What you have to do
Please copy out the entries below exactly, beginning with the line that contains "1.5e+21 per cm³" and ending with the line that contains "NiCuAl6; P-6m2; 6", and include nothing outside that span.

Source information
== Segment start ==

Simulation summary

Compound  Space group  Case  Functional  Remark  Result
TiAl<sub>3</sub>Co<sub>4</sub>  No. 229  -  PBEsol+DMFT  -  highest long-lived on-site d-electron moment in the paramagnetic (PM) phase 0.179 μ_B; max. d-shell μ<sub>inst</sub> 1.588 μ_B; quasiparticle mass renormalisation 1.398
Hf2Mn3Ir  R-3m  -1% biaxial strain in the (11-20) plane  PBEsol+DMFT  not the ground state  highest long-lived on-site d-electron moment in the paramagnetic (PM) phase 2.028 μ_B; max. d-shell μ<sub>inst</sub> 2.757 μ_B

Computed values

Nb3TiC2Ge2 (P3m1, #156), Zr_Ti, 1 in 4; r2SCAN+SOC (remark: doubtful: it includes the strain energy of another functional's geometry); energy of substitution 0.0 eV
1T-titanium disulphide (P-3m1, #164), Br_S, 1 in 18; DFT-LDA; energy of substitution -0.4 eV
GeSiC3 (R-3m, #166), P_Si, 1 in 8; hybrid DFT (HSE06) (remark: doubtful: it includes the strain energy of another functional's geometry); energy of substitution 1.6 eV
Cd2Zn3S2Se3 (Imm2, #44), Sb_Zn (next to 2 S and 2 Se), 1 in 9; PET-OMat-S (machine-learned potential); energy of substitution 2.5 eV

Simulation summary

Bi3SbO2S4 (Cm, #8) by GW (G0W0@r2SCAN) => strong optical absorption onset E_onset at 10 μm⁻¹ 2.584 eV, power reflection coefficient at 589 nm 32.50 %, refractive index at 589 nm 3.652, k at 589 nm 0.003, refractive index at 193 nm 1.335, k at 193 nm 2.064
Nb6MoCr (I4/mmm, #139) by PBEsol => electronic density of states near the Fermi level (within about 0.2 eV) 1.067 states/eV per atom, Hill shear modulus 46.31 GPa, Hill-averaged Young's modulus 129.0 GPa, C11 260.7 GPa, C12 203.5 GPa, C13 142.6 GPa
CoCuAu4Sn8 (P-1, #2) by optB88-vdW (remark: doubtful: it includes the strain energy of another functional's geometry) => formation energy from the elements -0.14 eV/atom
BiSbSTe2 (Cm, #8), ultrathin sheet, 2 monolayers by PET-OMAD-S+D3(BJ) (machine-learned potential) => energy of cleavage 0.77 J/m2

Formula  Space group  Method  Result
MgIn4Bi2  Cmmm  DFT-HSE06  calculated band gap with spin-orbit coupling 0.00 eV
Ba4BiSbO8  Cmmm  DFT-r2SCAN  r2SCAN gap without the coupling 2.12 eV
LaMgCoAl2  P4/mmm  DFT-r2SCAN  permittivity at 633 nm (ε1) 11; permittivity at 633 nm (ε2) 19
Ca4Ag3Si  R-3m  DFT-r2SCAN  elastic constant (C11) 81.4 GPa; elastic constant (C12) 28.3 GPa; elastic constant (C13) 22.6 GPa; elastic constant (C33) 80.5 GPa; elastic constant (C44) 21.5 GPa; elastic constant (C14) -5.1 GPa
Fe4Ir2InSi  P-4m2  DFT-r2SCAN  states at Fermi level with spin-orbit coupling 0.59 per eV per atom
CsNaPbCl6  P312  r2SCAN+rVV10 shifted to the HSE06 gap  refractive index at long wavelengths 1.70; electronic permittivity 2.90; refractive index at 589 nm 1.76; birefringence at long wavelengths 0.003; birefringence at 589 nm 0.010; Abbe number 13
NbRuIrPt  Pmmm  DFT-r2SCAN  mean Bader charge (Nb) 1.59 e; mean Bader charge (Ru) -0.13 e; mean Bader charge (Ir) -0.66 e; mean Bader charge (Pt) -0.80 e
Fe4CoRh3  P4/mmm  DFT-r2SCAN  plasma frequency 5.27 eV; rms Fermi velocity 4.08 ×10⁵ m/s; resistivity times mean free path 10.5 ×10⁻¹⁶ Ω m²; lowest plasma frequency 5.10 eV; highest plasma frequency 5.36 eV; resistivity times mean free path along best axis 9.63 ×10⁻¹⁶ Ω m²
Ti5Ge2Sb2  Cmce  DFT-r2SCAN  interband ε2 (3 eV) 15; interband ε2 (5 eV) 11
Pd8AuP2  C2/m  DFT-r2SCAN  states at Fermi level with spin-orbit coupling 0.44 per eV per atom
MnNiPdAu  I-4m2  DFT-r2SCAN  field gradient Vzz (Mn) -0.58 ×10²¹ V/m²; field gradient's asymmetry (Mn) 0.00; quadrupole coupling size (Mn) 4.61 MHz; highest NQR line (Mn) 1.38 MHz; field gradient Vzz (Ni) 2.33 ×10²¹ V/m²; field gradient's asymmetry (Ni) 0.00
C13H16N2O2  Cc  r2SCAN+rVV10  electron density of states mass 5.1 m_e; effective density of conduction states at 300 K 2.9e+20 per cm³; distance to the next conduction band 0.00 eV; hole mass 30 m_e; hole density of states mass 16 m_e; effective density of valence states at 300 K 1.5e+21 per cm³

When tetragonal ScNbO4 (I41/a, #88) is calculated with GGA-PBEsol, the ε(0) is 39.1. When rhombohedral FrLuSe2 (R-3m, #166) (biaxially strained by +1.6% in the (10-10) plane, cell otherwise fixed) is calculated with r²SCAN, the ε(0) is 13.1. When monoclinic CaZrHf2O7 (C2, #5) is calculated with GGA-PBEsol, the ε(0) is 11.8. When rhombohedral Na4BeAs2 (R-3m, #166) is calculated with r²SCAN (remark: doubtful), the ε(0) is 8.9.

First-principles data

compound; symmetry; case; method; remark; result; measured
MgCdW2O8; P2; +3.6% strain along [001], no Poisson relaxation; MS2; -; theoretical energy gap 3.23 eV; -
NiCuAl6; P-6m2; 6 GPa; LDA; -; electronic DOS in a window of about ±0.2 eV centered on the Fermi energy 0.475 states/eV per atom; -
TiVCo2Si2; Pmc2_1; uniaxial [001] strain of -1.2%; PBE; -; "length of lattice vector a 3.648 Å; lattice constant b 6.885 Å; cell parameter along the c axis 5.951 Å; density 6.063 g/cm3; average distance from each atom to its closest neighbor 2.357 Å; minimum first-shell coordination distance d_min of Co 2.243 Å"; -
Ni6In2BiSb; Pmm2; (100) plane strained biaxially by +1%, remaining dimensions unchanged; r2SCAN; -; theoretical energy gap 0.00 eV; -
InP; Immm; -; PET-MAD-S 1.6 (machine-learned potential); -; average volume per atom 20.7 Å3/atom; InP (F-43m): volume 25.27 Å³/atom (diffraction)
In2AlSbAs2; P3m1; -; MACE-MPA-0 (machine-learned potential); -; E_form -0.21 eV/atom; -
InBPSb; Pmm2; -; PBEsol; -; "electronic DOS in a window of about ±0.2 eV centered on the Fermi energy 0.446 states/eV per atom; Fermi velocity averaged over the Fermi surface 6.699 10⁵ m/s"; -
InB2N3; P3m1; -3.6% strain along [0001], no Poisson relaxation; PBEsol; -; theoretical energy gap 0.32 eV; -
molybdenum phosphide; P6_3/mmc; input structure in space group P63mc; TPSS; doubtful: it includes the strain energy of another functional's geometry; energy relative to the P63/mmc phase 30.25 meV atom⁻¹; -
HfReS2Se2; P-6m2; biaxial ε_∥ = +2.4%, (0001) plane; PBE+D3(BJ); -; average volume per atom 21.4 Å3/atom; -
CrMoO6; P4mm; at the lattice parameters of WMoO6; PBE; "doubtful; without LO-TO splitting"; ω_max(Γ) 990 cm^-1; -
MgZnS2; Cm; +1.2% biaxial strain in the (001) plane; HSE06@PBE; -; theoretical energy gap 3.79 eV; -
| Crystal | System | Functional | Remark | Lower limit of log10(uptake rate on oxidized Mo / uptake rate on SiO2) at 150 °C | Lower limit of log10(uptake rate on oxidized Mo / uptake rate on SiO2) at 250 °C | Upper limit of lg(R_Mo,ox/R_SiO2) at T = 150 °C | Upper limit of lg(R_Mo,ox/R_SiO2) at T = 250 °C |
|---|---|---|---|---|---|---|---|
| amorphous MoO3 with 4.1 OH per nm² (a model of molybdenum's native oxide) versus amorphous SiO2 with 4.1 OH per nm² | initial uptake of trichloro(cyclopentadienyl)hafnium with no inhibitor, precursor at 10 Pa | transition-state theory on r2SCAN+rVV10 (no better than guessing on published processes) | this method missed its lab check on sticking probabilities; first steps on ideal surfaces, not a film's selectivity; one patch of a glass that a learned potential made; the limits are for a further step that takes 1 s or no time; the slab has a lower form; this approach missed its lab check on selectivity; uptake on SiO2 may be too low | -1.2 | -0.3 | 0.9 | 0.9 |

Computed values

vdW-DF2 predicts that clean TiN(100) with adsorbed GeCl4 (intact molecule, surface coverage 0.86 nm^-2) (remark: partly dissociated, with a bond stretched by over 18%) has a shortest adsorbate–surface Cl–Ti distance of 2.57 Å.
r2SCAN+rVV10 gives ZrCl4 adsorbed on fluorinated rutile TiO2(110), with 5.2 terminal F and 5.2 bridging F per nm² (coverage 0.87 per nm², intact) (remark: the surface is metastable, as it has a lower form) a shortest adsorbate–surface Cl–Ti distance of 2.48 Å, a shortest adsorbate–surface Zr–F distance of 2.22 Å and a largest change in Zr-Cl bond length on adsorption of 0.321 Å.
RPBE gives Cl* on clean TiC(100) (at an adsorbate coverage of 0.82 per square nanometre) a shortest adsorbate–surface Cl–Ti distance of 2.36 Å.
rev-vdW-DF2 predicts that CH3Cl adsorbed on Si-terminated C54-TiSi2(111) has a shortest Cl-Ti distance (adsorbate Cl, surface Ti) of 2.87 Å, a max. C-H bond length (adsorbate) of 1.10 Å and an intra-adsorbate C–Cl bond length of 1.81 Å.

== Segment end ==

Solution
C13H16N2O2  Cc  r2SCAN+rVV10  electron density of states mass 5.1 m_e; effective density of conduction states at 300 K 2.9e+20 per cm³; distance to the next conduction band 0.00 eV; hole mass 30 m_e; hole density of states mass 16 m_e; effective density of valence states at 300 K 1.5e+21 per cm³

When tetragonal ScNbO4 (I41/a, #88) is calculated with GGA-PBEsol, the ε(0) is 39.1. When rhombohedral FrLuSe2 (R-3m, #166) (biaxially strained by +1.6% in the (10-10) plane, cell otherwise fixed) is calculated with r²SCAN, the ε(0) is 13.1. When monoclinic CaZrHf2O7 (C2, #5) is calculated with GGA-PBEsol, the ε(0) is 11.8. When rhombohedral Na4BeAs2 (R-3m, #166) is calculated with r²SCAN (remark: doubtful), the ε(0) is 8.9.

First-principles data

compound; symmetry; case; method; remark; result; measured
MgCdW2O8; P2; +3.6% strain along [001], no Poisson relaxation; MS2; -; theoretical energy gap 3.23 eV; -
NiCuAl6; P-6m2; 6 GPa; LDA; -; electronic DOS in a window of about ±0.2 eV centered on the Fermi energy 0.475 states/eV per atom; -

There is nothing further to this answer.